The religious leaders also hit out at “obnoxious” and “irrelevant” statements made by Prime Minister Perry Christie and Deputy Prime Minister Philip Davis during debate on the gambling legislation.
“During the debate, we heard the ungracious and irrelevant comments from Prime Minister Christie that ‘no religious leader can give him a passport to heaven,’” the pastors wrote. “What does going to heaven have to do with this public debate? Why did the prime minister not instead focus on giving the Bahamian people a credible explanation for ignoring the results of the gambling referendum?
“DPM Davis on the other hand inexplicably stooped to the lowest level and tried to cast aspersions on the pastors leading the charge against gambling by questioning whether we had numbers accounts, if we had received money, and if the real concern was whether gambling proceeds make it into the collection plates.”
The pastors stressed that they have not had financial dealings with web shop operators and again called on the nation’s leaders to disclose if they have.

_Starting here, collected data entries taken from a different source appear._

Simulation summary

* HfRhIr2 (P4/mmm, No. 123): r2SCAN mean Hf Bader volume 11.1 Å^3, mean Rh Bader volume 15.1 Å^3, mean Ir Bader volume 17.4 Å^3
* GdRu3B2 (P6/mmm, No. 191): r2SCAN minimum Ru–B interatomic distance 2.19 Å, closest Gd–Gd contact distance 3.02 Å
* SrPdZn2Sn (Imm2): r2SCAN ρλ along the worst axis 18.0 ×10⁻¹⁶ Ω m²
* Zn2(BO3)(OH) (P2_1, No. 4): r2SCAN r²SCAN bandgap excluding SOC 3.58 eV; vs lab value: band gap 5.33 eV (powder, 295 K, diffuse reflectance)
* C12H22N4 (P-1, No. 2): r²SCAN + SOC valence-band spin-splitting energy 0.00 meV, spin-splitting coefficient αVB 0.00 eV Å, spin splitting ΔCB 0.00 meV, spin-splitting coefficient αCB 0.00 eV Å
* Ba2La4Bi3N2 (I4/mmm, No. 139): r²SCAN+rVV10 real part ε1 of the complex permittivity for 633 nm light 9.6, ε″(633 nm) 5.6
* Pd3Cu3Ag (P63/m): r2SCAN DOS at the Fermi level 0.47 per eV per atom
* CsCuFe2Cl8 (C2/m): HSE06 theoretical direct band gap 1.65 eV
* Mo2Co3Ir3 (Pm, No. 6): r2SCAN elastic constant C11 490 GPa, elastic constant C12 157 GPa, elastic constant C13 187 GPa, elastic constant C22 524 GPa, elastic constant C23 160 GPa, elastic constant C33 497 GPa
* FeOF (P21/c): r²SCAN+U ΔHf -2.11 eV atom⁻¹
* SrBi2IrO6 (P2_1/c, No. 14): r2SCAN G-modulus 41.9 GPa, Young's modulus of elasticity 107 GPa, Poisson's ratio 0.27, density 8.90 g/cm³, inverse volume compressibility 75.3 GPa, universal elastic anisotropy index 0.56
* Hf6C4P (Cmcm, No. 63): r2SCAN ΔHf -1.12 eV atom⁻¹
* CrGeTe6 (C2/m, No. 12): r²SCAN+rVV10 Cr 3d orbital occupancy per atom 4.9, DOS-weighted average of E − EF over occupied Cr 3d states -2.11 eV, Ge 4s orbital occupancy per atom 1.7, DOS-weighted average of E − EF over occupied Ge 4s states -7.88 eV, Ge 4p orbital occupancy per atom 2.4, Te 5s orbital occupancy per atom 1.9
* K3Os(SO2)(CN)4·H2O (P-1, No. 2): r²SCAN+rVV10 S 3p orbital occupancy per atom 2.5, mean energy of the filled sulfur 3p states measured from the valence band edge -6.41 eV
* Rb2CuI2Cl2 (Cmce, No. 64): HSE06 magnitude of the largest Cu magnetic moment within atomic spheres 0.55 μB
* YTi3Bi4 (Fmmm, No. 69): r2SCAN ρλ along the worst axis 124 ×10⁻¹⁶ Ω m²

Calculated properties

SnNiO₂Cl₂, sheet, uniaxial ε = +0.75% along the shortest lattice translation; DFT (PBE) (remark: doubtful); work function φ: 4.79 eV
TiSSe, sheet; DFT (PBE) (remark: doubtful); work function φ: 5.45 eV
NaF₂, sheet; DFT (PBEsol); work function φ: 6.36 eV
cobalt ditelluride (CoTe₂), sheet, in-plane strain: -1%, biaxial; DFT (PBE); work function φ: 4.88 eV
SnMoS₄, sheet; DFT (PBEsol); work function φ: 5.72 eV
CoNiO4, sheet; DFT (PBEsol); work function φ: 7.62 eV
SnCuO2, sheet; PBE+SOC (remark: doubtful); work function φ: 5.18 eV
Zr₄SSeTe₆, sheet; r²SCAN+D3(BJ); work function φ: 4.96 eV
ZrSeTe, sheet; DFT (PBEsol); work function φ: 4.94 eV
ReMoS₄, sheet; DFT (PBEsol); work function φ: 4.52 eV
YCI, sheet; DFT (LDA); work function φ: 4.63 eV
CoNbTe₂, sheet; DFT (PBEsol); work function φ: 4.42 eV
carbon (C), sheet, in-plane strain: -2.4%, biaxial; DFT (PBE) (remark: doubtful); work function φ: 4.02 eV
TaWS2Se2, sheet; DFT (PBEsol) (remark: doubtful); work function φ: 5.74 eV
MoTiSe₃Te, sheet; DFT (PBEsol) (remark: doubtful); work function φ: 5.54 eV
TiBr3, sheet, -1.5% uniaxial strain along a shortest lattice vector; DFT (PBEsol); work function φ: 4.86 eV
SnZrSe₄, sheet; DFT (PBEsol); work function φ: 5.84 eV
WNCl, sheet; DFT (PBE) (remark: doubtful); work function φ: 5.24 eV
ZnSiS₃, sheet; rev-vdW-DF2 (remark: doubtful); work function φ: 5.44 eV
ReMoSe₄, sheet, with the lattice vectors of MoReS₄; DFT (LDA); work function φ: 4.44 eV
NbVS₄, sheet; DFT (r2SCAN); work function φ: 6.11 eV
VTe2, sheet; DFT (PBEsol); work function φ: 4.61 eV
Ga, sheet; DFT (LDA); work function φ: 4.28 eV
VS2, sheet, +1.5% uniaxial strain along a shortest lattice vector; DFT (LDA); work function φ: 6.25 eV
MgSiSe₃, sheet; PBEsol+SOC (remark: doubtful); work function φ: 6.24 eV
WNbS₂Te₂, sheet; DFT (PBEsol) (remark: doubtful); work function φ: 5.60 eV
titanium diselenide (TiSe₂), sheet, with the lattice vectors of TiS₂; DFT (PBEsol); work function φ: 5.27 eV
ReSSe, sheet; r²SCAN+rVV10 (remark: doubtful); work function φ: 4.42 eV
MoTiTe₄, sheet; rev-vdW-DF2 (remark: doubtful); work function φ: 5.09 eV
SnZrTe₄, sheet; revPBE; work function φ: 5.23 eV
tantalum(IV) sulfide (TaS₂), sheet; DFT (PBEsol); work function φ: 5.06 eV
MoHfS₄, sheet, with the lattice vectors of TiMoS₄; DFT (PBEsol); work function φ: 6.09 eV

At the r²SCAN level, Os on Cu's site at the intrinsic stacking fault on (111) in Cu (Fm-3m) (remark: not checked against measurements) shows a segregation energy at the site closest to the fault plane (negative = bound) of 0.044 eV and an E$_{seg}$ at the most stable site near the fault, negative for binding of -0.018 eV.

At the PBEsol on rescaled r2SCAN geometries (VASP) level, carbon on a gallium site at an antiphase domain boundary lying on (110) in gallium arsenide (GaAs) (F$\bar{4}$3m, #216) (after shear displacement parallel to the boundary plane, starting from the ideal structure, defect charge q = +1) (remark: not checked against measurements; the reference site may not be converged) shows a segregation energy at the site closest to the fault plane (negative = bound) of -0.693 eV.

At the PBEsol on r2SCAN geometries level, substitutional Li solute on the Ru site at a coherent (10$\bar{1}$2) twin boundary in ruthenium (Ru) (P6$_{3}$/mmc, #194) (remark: not checked against measurements; the reference site may not be converged) shows an E$_{seg}$ at the tighter in-plane site of the fault, negative for binding of -0.619 eV.

According to RPBE on r2SCAN geometries, Rh_Au at the (111) intrinsic stacking fault in gold (Au) (Fm$\bar{3}$m, #225) (remark: not checked against measurements) has a segregation energy at the site closest to the fault plane (negative = bound) of 0.082 eV and an E$_{seg}$ at the most stable site near the fault, negative for binding of 0.007 eV.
* low-density a-InGaZnO<sub>4</sub> (ρ = 4.75 g/cm³), O atom (bonded to 1 In and 2 Ga; 3.52 Å from the defect) at an O vacancy holding one H (charge +1; as H on metal; the missing O was bonded to 2 In and 1 Ga; nearest metals Ga at 1.9 Å, In at 2.4 Å, In at 2.9 Å, Zn at 3.3 Å and Zn at 4.0 Å): LAK on r2SCAN geometries (remark: such values missed their lab check; a learned potential made the glass) C_Q (e²qQ/h) of ¹⁷O 4.74 MHz
* SiO<sub>2</sub> (amorphous, 4.1 surface OH per nm²), C atom (in C4H12NSi; bonded to 3 H and C; one of 3 alike) of the adsorbed product of the step O-H* + SiH2(NHtBu)2 → O-SiH2(NHtBu)* + tBuNH2, at a coverage of 0.69/nm²: HSE06 ΔSCF on r2SCAN+rVV10 geometries (remark: not checked against measurements; one small patch, and a learned potential made the glass; the surface is metastable, as it has a lower form; the product may have lower forms) core-level C 1s binding-energy shift (relative to C bonded to 3 H and C in gaseous SiH2(NHtBu)2) -0.17 eV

First-principles data

* zinc-blende gallium bismuthide, (110)-oriented surface, 11.4 Å film: PET-MAD-S 1.6 (machine-learned potential) γ_surf 0.42 J/m2
* In₂Ga₃AlAsP₅ (P1, triclinic): GFN1-xTB (tight binding) cell volume per atom 23.3 Å³ per atom
* ilmenite-type LiTaO3 (R-3), (0001) surface, 14.5 Å film: DFT-PBE average nearest-neighbor distance ⟨d_NN⟩ 1.953 Å, height difference between the highest and lowest nuclei in the film 12.68 Å, closest atom–atom distance 1.914 Å
* Al₃GaP₄ (P4̄3m, cubic): GFN1-xTB (tight binding) cell volume per atom 21.7 Å³ per atom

The pastors also said they were shocked by the prime minister’s admission that the government accepted money from “illegal” numbers houses to pay for gambling consultants.

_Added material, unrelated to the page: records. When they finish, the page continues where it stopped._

Computed values

With GGA-PBEsol, we obtain for Te<sub>I</sub> in NaH<sub>4</sub>O<sub>2</sub>I (space group P-1) (1-in-6 replacement) a net spin magnetization integrated over the cell of 1 μB and a largest single-site spin moment (m<sub>max</sub>) of 0.351 μB.
Calculations on Va<sub>F</sub> (q = 0) in InMnVF<sub>6</sub> (space group P312) (27-atom supercell) with r2SCAN+rVV10 yield a net spin magnetization integrated over the cell of 22 μB and a largest single-site spin moment (m<sub>max</sub>) of 4.404 μB.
DFT results

Crystal & Space group & Theory & N_5d(E$_{F}$) of Hf in states/(eV·Hf atom) & N_4d(E$_{F}$) of Pd in states/(eV·Pd atom) & N_5s(E$_{F}$) of In in states/(eV·In atom) & N_5p(E$_{F}$) of In in states/(eV·In atom) \\
\hline
InPd$_{2}$Hf$_{2}$ & P4/mbm & r²SCAN & 0.70 & 0.14 & 0.022 & 0.27 \\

r2SCAN meta-GGA gives BiYb2 (space group P63/mmc, no. 194) a cell volume per atom of 29.6 Å3/atom.
r2SCAN+rVV10 gives SrSbTe2 (space group P4/mmm, no. 123) a cell volume per atom of 34.1 Å3/atom.
r2SCAN meta-GGA predicts that Rh2TiMg (space group Fm-3m, no. 225) has a cell volume per atom of 14.5 Å3/atom.
r2SCAN+rVV10 gives NaTaKr2Cl6 (space group Fm-3m) a cell volume per atom of 28.1 Å3/atom.
r2SCAN+rVV10 predicts that ScKCl3 (space group P63/mmc, no. 194) has a cell volume per atom of 25.5 Å3/atom.
r2SCAN meta-GGA gives GaInBi2O6 (space group R3, no. 146) a cell volume per atom of 13.3 Å3/atom.
HSE06 hybrid DFT predicts that Ta9O25P (space group I-4, no. 82) has a cell volume per atom of 13.3 Å3/atom.
r2SCAN+rVV10 predicts that PdBaGe (space group P213, no. 198) has a cell volume per atom of 25.9 Å3/atom.
HSE06 hybrid DFT gives scheelite-type lutetium arsenate a cell volume per atom of 11.3 Å3/atom. In the lab, LuAsO4 (I41/amd) shows a volume of 12.53 Å³/atom (diffraction).
r2SCAN+rVV10 gives Sr4Se3S (space group R-3m, no. 166) a cell volume per atom of 29.6 Å3/atom.
DFT (PBEsol) predicts that Be3Co2Sc (space group P6/mmm, no. 191) has a cell volume per atom of 10.8 Å3/atom.
r2SCAN meta-GGA predicts that MgCu (space group Pm-3m) (no spin) has a cell volume per atom of 15.2 Å3/atom.
r2SCAN meta-GGA predicts that Li2CaHfO4 (space group I-4m2) has a cell volume per atom of 11.7 Å3/atom.
r2SCAN+rVV10 predicts that AlYSi (space group Cmcm, no. 63) has a cell volume per atom of 19.5 Å3/atom. Experiment gives AlYSi (Cmcm) a volume of 19.57 Å³/atom (diffraction).
r2SCAN meta-GGA predicts that PtLiO2 (space group C2/m, no. 12) has a cell volume per atom of 10.6 Å3/atom.
rev-vdW-DF2 gives PdSe2Br6 (space group C2/m, no. 12) a cell volume per atom of 32.7 Å3/atom.
r2SCAN+rVV10 gives calcite-type scandium borate a cell volume per atom of 9.9 Å3/atom. As measured, it has a volume of 9.93 Å³/atom (diffraction).
HSE06+D3 predicts that Sn2SrP2 (space group R-3m, no. 166) has a cell volume per atom of 24.5 Å3/atom.
r2SCAN meta-GGA predicts that TaScS4 (space group P2, no. 3) has a cell volume per atom of 22.5 Å3/atom.
r2SCAN meta-GGA predicts that α-strontium pyrovanadate has a cell volume per atom of 14.5 Å3/atom. As measured, Sr2V2O7 (P41) has a volume of 14.50 Å³/atom (diffraction).
r2SCAN+rVV10 gives Lu5Ir3 (space group P63/mcm) a cell volume per atom of 21.2 Å3/atom.
r2SCAN+rVV10 gives Pt2YCaP2 (space group P-6m2, no. 187) a cell volume per atom of 19.3 Å3/atom.
r2SCAN+rVV10 gives KCs2AsF6 (space group Fm-3m, no. 225) a cell volume per atom of 19.2 Å3/atom.
r2SCAN+D4 predicts that metavanadic acid (VO2(OH)) (space group Cc, no. 9) has a cell volume per atom of 9.1 Å3/atom.
r2SCAN meta-GGA gives Nb3Ba4CsO12 (space group R-3m, no. 166) a cell volume per atom of 18.4 Å3/atom.
r2SCAN+rVV10 gives AuTl4Te2I (space group I4/mcm, no. 140) (spin polarization neglected) a cell volume per atom of 32.2 Å3/atom.
r2SCAN+rVV10 predicts that RhAlNa2O4 (space group C2/m, no. 12) has a cell volume per atom of 10.0 Å3/atom.
HSE06+D3 predicts that copper antimony disulfide (CuSbS2) (space group Pnma, no. 62) has a cell volume per atom of 19.7 Å3/atom. Experiment gives CuSbS2 (Pnma) a volume of 20.70 Å³/atom (diffraction).
r2SCAN meta-GGA gives Au5Mg4LiGe5 (space group I-4, no. 82) a cell volume per atom of 19.5 Å3/atom.
r2SCAN meta-GGA predicts that NiTaP (space group Pnma, no. 62) has a cell volume per atom of 12.7 Å3/atom.
r2SCAN+rVV10 gives AuNaTe (space group Pnma, no. 62) a cell volume per atom of 27.4 Å3/atom. When AuNaTe (P63/mmc) is measured, the volume is 25.54 Å³/atom (diffraction).
DFT (PBEsol) gives ZrScN2 (space group P4/mmm, no. 123) a cell volume per atom of 11.4 Å3/atom.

Simulation summary

In2GaN3 (space group P3m1), Sn substituting for Ga (site 1 of 2), 1 in 6 by PET-OMat-S (machine-learned potential) -> energy of substitution 1.11 eV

Simulation summary

## trirutile NiO₆Ta₂, ↑↓↑↓ spin stacking of (001) planes
LDA (VWN) results
largest atomic spin magnetic moment: 1.506 μB
experimental value: NiO6Ta2 (P42/mnm): ordered moment 1.6 μB (for Ni, 1.5 K, neutron powder diffraction)

## BrINi, freestanding sheet, in-plane εxx = εyy = +1%
HSEsol results
largest atomic spin magnetic moment: 1.496 μB

## VNbO4 (Pmma)
HSE06 results
largest atomic spin magnetic moment: 1.159 μB

## Co2SO5 (C2)
PBE+U results
largest atomic spin magnetic moment: 2.730 μB

## O₄SiV (I4₁md, tetragonal)
revTPSS results
largest atomic spin magnetic moment: 0.995 μB

## O₄TaV (I4₁md, tetragonal)
r2SCAN results
largest atomic spin magnetic moment: 1.844 μB

## As₂Cd₃I₂Mn (P3m1, trigonal), -1% strain applied along the [1-100] axis
PBEsol results
largest atomic spin magnetic moment: 4.202 μB
ΔE vs. the undeformed cell: 0.395 meV atom⁻¹
uniaxial stress (tension positive): -0.362 GPa

## AgCsF₆Mn (Imma, orthorhombic)
r2SCAN results
largest atomic spin magnetic moment: 3.380 μB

{"compound": "Mg3CdO4", "space_group": "Cmmm", "method": "HSE06", "theoretical band gap [eV]": 3.97}
{"compound": "aluminum monophosphide", "space_group": "P4_2/mnm, #136", "system": "+3% strain along [001], no Poisson relaxation", "method": "HSEsol", "theoretical band gap [eV]": 2.13, "measured": "unstrained AlP (F-43m): band gap = 2.45 eV (300 K, indirect absorption edge)"}
{"compound": "Na3TaSe4", "space_group": "I-42m", "system": "at 1.5 GPa", "method": "HSE06", "theoretical band gap [eV]": 3.13}
{"compound": "Lu2CuAl3", "space_group": "P3m1", "method": "HSEsol", "theoretical band gap [eV]": 0.00}
{"compound": "anti-CdI2-type dititanium monoxide", "space_group": "P-3m1, #164", "system": "[11-20]–[1-100] shear strain: +1.5%", "method": "HSE12s", "theoretical band gap [eV]": 0.00}
{"compound": "Sc4La3GaO12", "space_group": "P-1, #2", "method": "HSE06", "theoretical band gap [eV]": 4.52}
{"compound": "CoSnPb", "space_group": "Ima2, #46", "method": "SCAN+rVV10", "theoretical band gap [eV]": 0.00}
{"compound": "ordered Ge0.75Si0.25", "space_group": "P3m1, #156", "system": "+2% biaxial strain in (0001), no Poisson relaxation", "method": "HSE06", "theoretical band gap [eV]": 0.29}
{"compound": "ordered Cd0.6Hg0.4S", "space_group": "R3m, #160", "method": "DSH", "theoretical band gap [eV]": 1.41}
{"compound": "α-dimagnesium tricarbide", "method": "DSH", "theoretical band gap [eV]": 2.97}
{"compound": "PdPt2Pb2", "space_group": "R-3m, #166", "method": "MS1", "theoretical band gap [eV]": 0.00}
{"compound": "Zn3In", "space_group": "R-3m, #166", "method": "HSE06", "theoretical band gap [eV]": 0.00}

The pastors also said they were “disappointed” that Minister of Social Services Melanie Griffin did not absent herself from the vote.
“Minister Griffin’s ministry (Social Services) already feels the effects of irresponsible living, and this reckless act will precipitate the further destruction of many homes that will overwhelm her ministry. Minister Griffin is old enough to know of the horror visited on this country during the reign of the Hobby Horse Racetrack.
“To our beloved sister in Christ we say that this gambling bill was a principled matter worth resigning over if need be, as was demonstrated by the late Carlton Francis, who like you was a minister in the government and in the church.”
The pastors added that while there is no biblical command that prohibits gambling, the practice goes against biblical doctrine that says to love your neighbour and work for a living.
“Gamblers violate all of these commands because they seek to profit at the expense of their neighbours who must lose in order for them to win (a lack of love), they seek to earn money through chance (rather than work), and they demonstrate discontentment with what they have by their greedy willingness to incur the certain risk of financial loss in order to get a chance of winning much more, despite the fact that the odds against winning are stacked up against them.”
The pastors said they watched the “carnival-like” parliamentary debate on the legislation with “broken hearts.”
Legislation that would regulate web shops and give hotel based casinos more offerings was passed in the Senate last week.
Several religious leaders, including Bahamas Christian Council President Rev Ranford Patterson, are against the move and have urged the government to respect the 2013 referendum.
That non-binding poll asked voters if they supported the regulation and taxation of web shops and the creation of a national lottery.
The majority of people who voted said “no” to both questions, however less than 50 per cent of the electorate showed up at the polls.
The prime minister initially said he would abide by the results of the referendum, but later said his government had to regulate web shops after concerns were raised by the Central Bank of the Bahamas.